**PROBLEM DETAILS**
For the listing below, return the line containing "(4H, P63/mmc): optical", the line containing "trigonal Cu2 Ga2", and all lines in between, exactly as written and nothing else.

**DATA RECORDS**
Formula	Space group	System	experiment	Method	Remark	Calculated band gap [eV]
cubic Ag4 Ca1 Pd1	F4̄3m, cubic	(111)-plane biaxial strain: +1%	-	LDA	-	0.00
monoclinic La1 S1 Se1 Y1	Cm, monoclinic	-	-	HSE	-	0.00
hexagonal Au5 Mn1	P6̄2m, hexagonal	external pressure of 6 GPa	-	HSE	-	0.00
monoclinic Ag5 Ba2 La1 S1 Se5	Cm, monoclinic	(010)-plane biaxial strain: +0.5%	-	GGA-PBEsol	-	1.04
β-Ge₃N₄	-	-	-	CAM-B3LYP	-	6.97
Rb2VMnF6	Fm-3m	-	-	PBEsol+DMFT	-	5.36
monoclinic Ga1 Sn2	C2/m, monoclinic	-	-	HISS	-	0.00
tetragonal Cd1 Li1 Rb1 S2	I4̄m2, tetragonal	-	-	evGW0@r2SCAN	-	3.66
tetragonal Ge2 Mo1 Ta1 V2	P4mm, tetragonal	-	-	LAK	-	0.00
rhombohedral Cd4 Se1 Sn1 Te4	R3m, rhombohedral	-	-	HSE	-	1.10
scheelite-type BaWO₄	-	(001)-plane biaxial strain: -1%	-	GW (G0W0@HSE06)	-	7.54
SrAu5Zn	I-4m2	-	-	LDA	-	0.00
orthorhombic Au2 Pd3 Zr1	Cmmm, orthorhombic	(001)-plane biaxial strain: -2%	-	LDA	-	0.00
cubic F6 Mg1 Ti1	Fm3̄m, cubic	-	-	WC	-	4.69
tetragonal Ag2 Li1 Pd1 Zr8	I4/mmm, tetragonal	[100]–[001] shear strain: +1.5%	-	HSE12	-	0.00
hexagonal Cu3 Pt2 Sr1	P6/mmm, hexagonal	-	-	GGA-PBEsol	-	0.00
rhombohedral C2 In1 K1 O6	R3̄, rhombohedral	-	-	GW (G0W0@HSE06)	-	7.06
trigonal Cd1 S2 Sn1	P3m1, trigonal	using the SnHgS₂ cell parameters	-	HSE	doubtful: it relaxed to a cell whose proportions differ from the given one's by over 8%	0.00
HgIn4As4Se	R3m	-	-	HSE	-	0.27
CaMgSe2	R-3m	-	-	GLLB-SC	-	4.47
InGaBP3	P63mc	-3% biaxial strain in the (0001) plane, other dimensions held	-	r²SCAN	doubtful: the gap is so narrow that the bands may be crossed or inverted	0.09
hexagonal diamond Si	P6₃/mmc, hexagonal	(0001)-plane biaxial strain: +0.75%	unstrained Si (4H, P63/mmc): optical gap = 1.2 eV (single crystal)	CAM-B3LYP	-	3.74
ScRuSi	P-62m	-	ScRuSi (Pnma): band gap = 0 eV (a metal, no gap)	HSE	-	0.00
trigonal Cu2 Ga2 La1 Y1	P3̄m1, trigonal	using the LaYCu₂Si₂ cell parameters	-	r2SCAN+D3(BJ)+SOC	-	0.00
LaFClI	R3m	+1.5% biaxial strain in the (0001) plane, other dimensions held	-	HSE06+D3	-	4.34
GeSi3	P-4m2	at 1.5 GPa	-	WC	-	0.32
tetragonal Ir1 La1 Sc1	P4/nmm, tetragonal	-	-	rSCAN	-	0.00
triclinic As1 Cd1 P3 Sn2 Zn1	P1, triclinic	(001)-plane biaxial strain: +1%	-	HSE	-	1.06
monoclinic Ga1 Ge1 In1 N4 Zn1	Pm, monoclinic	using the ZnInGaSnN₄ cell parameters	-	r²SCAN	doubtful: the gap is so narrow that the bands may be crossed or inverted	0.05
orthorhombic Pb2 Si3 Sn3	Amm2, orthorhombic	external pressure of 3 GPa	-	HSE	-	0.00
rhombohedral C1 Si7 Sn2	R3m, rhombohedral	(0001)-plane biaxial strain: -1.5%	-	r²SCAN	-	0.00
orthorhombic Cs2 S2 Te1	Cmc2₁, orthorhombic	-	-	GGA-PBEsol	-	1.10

---

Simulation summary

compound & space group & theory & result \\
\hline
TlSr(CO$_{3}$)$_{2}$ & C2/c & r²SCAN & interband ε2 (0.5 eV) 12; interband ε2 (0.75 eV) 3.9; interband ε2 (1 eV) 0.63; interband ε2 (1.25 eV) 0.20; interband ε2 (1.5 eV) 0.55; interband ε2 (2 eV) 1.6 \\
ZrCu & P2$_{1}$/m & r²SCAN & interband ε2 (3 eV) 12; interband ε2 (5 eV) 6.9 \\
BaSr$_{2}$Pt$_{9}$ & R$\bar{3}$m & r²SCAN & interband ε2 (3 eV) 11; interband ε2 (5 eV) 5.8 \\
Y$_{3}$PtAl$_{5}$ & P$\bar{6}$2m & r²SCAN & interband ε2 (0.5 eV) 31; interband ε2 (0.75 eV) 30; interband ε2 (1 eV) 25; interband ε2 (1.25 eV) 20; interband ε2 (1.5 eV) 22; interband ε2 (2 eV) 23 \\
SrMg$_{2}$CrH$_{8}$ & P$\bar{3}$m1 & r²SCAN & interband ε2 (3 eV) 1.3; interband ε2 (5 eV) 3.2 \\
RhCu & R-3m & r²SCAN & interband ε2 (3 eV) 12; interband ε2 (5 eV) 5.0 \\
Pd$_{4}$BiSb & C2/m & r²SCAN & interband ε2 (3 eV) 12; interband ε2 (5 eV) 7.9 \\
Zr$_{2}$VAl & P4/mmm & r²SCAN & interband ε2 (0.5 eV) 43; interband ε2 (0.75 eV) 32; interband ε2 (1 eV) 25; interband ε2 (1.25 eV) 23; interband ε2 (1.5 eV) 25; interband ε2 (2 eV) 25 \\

* * *

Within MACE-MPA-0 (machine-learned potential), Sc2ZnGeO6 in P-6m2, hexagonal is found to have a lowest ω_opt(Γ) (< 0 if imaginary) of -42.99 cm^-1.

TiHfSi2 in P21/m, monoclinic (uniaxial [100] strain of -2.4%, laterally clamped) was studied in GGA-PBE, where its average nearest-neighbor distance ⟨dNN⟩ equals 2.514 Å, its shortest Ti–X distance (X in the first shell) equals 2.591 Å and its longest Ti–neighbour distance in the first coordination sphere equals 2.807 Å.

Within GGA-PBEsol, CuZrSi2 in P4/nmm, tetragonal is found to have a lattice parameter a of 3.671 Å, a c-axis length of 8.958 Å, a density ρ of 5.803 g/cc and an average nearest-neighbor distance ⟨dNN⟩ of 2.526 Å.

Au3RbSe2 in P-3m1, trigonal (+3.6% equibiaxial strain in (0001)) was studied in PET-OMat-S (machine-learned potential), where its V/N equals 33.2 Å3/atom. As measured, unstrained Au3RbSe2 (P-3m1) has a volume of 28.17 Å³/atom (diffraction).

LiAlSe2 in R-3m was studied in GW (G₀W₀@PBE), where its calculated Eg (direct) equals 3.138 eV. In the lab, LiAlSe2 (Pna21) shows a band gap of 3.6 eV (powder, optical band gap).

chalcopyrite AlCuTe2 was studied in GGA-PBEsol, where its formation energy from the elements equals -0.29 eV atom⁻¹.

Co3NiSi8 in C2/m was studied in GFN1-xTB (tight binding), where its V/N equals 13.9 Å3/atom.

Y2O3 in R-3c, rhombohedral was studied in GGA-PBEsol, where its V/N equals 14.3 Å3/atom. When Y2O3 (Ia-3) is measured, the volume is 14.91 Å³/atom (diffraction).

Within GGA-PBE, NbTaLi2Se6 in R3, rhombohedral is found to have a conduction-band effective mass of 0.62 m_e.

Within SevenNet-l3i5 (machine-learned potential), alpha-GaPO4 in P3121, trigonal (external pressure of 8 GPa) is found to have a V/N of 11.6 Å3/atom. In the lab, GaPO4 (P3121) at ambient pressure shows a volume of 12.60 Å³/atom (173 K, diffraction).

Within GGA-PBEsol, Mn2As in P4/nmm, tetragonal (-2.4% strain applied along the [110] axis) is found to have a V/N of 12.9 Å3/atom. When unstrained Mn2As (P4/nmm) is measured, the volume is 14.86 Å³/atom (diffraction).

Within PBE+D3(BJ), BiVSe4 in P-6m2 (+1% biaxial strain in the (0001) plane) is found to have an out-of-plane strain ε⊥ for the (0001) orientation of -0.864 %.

**WRITTEN REPLY**
hexagonal diamond Si	P6₃/mmc, hexagonal	(0001)-plane biaxial strain: +0.75%	unstrained Si (4H, P63/mmc): optical gap = 1.2 eV (single crystal)	CAM-B3LYP	-	3.74
ScRuSi	P-62m	-	ScRuSi (Pnma): band gap = 0 eV (a metal, no gap)	HSE	-	0.00
trigonal Cu2 Ga2 La1 Y1	P3̄m1, trigonal	using the LaYCu₂Si₂ cell parameters	-	r2SCAN+D3(BJ)+SOC	-	0.00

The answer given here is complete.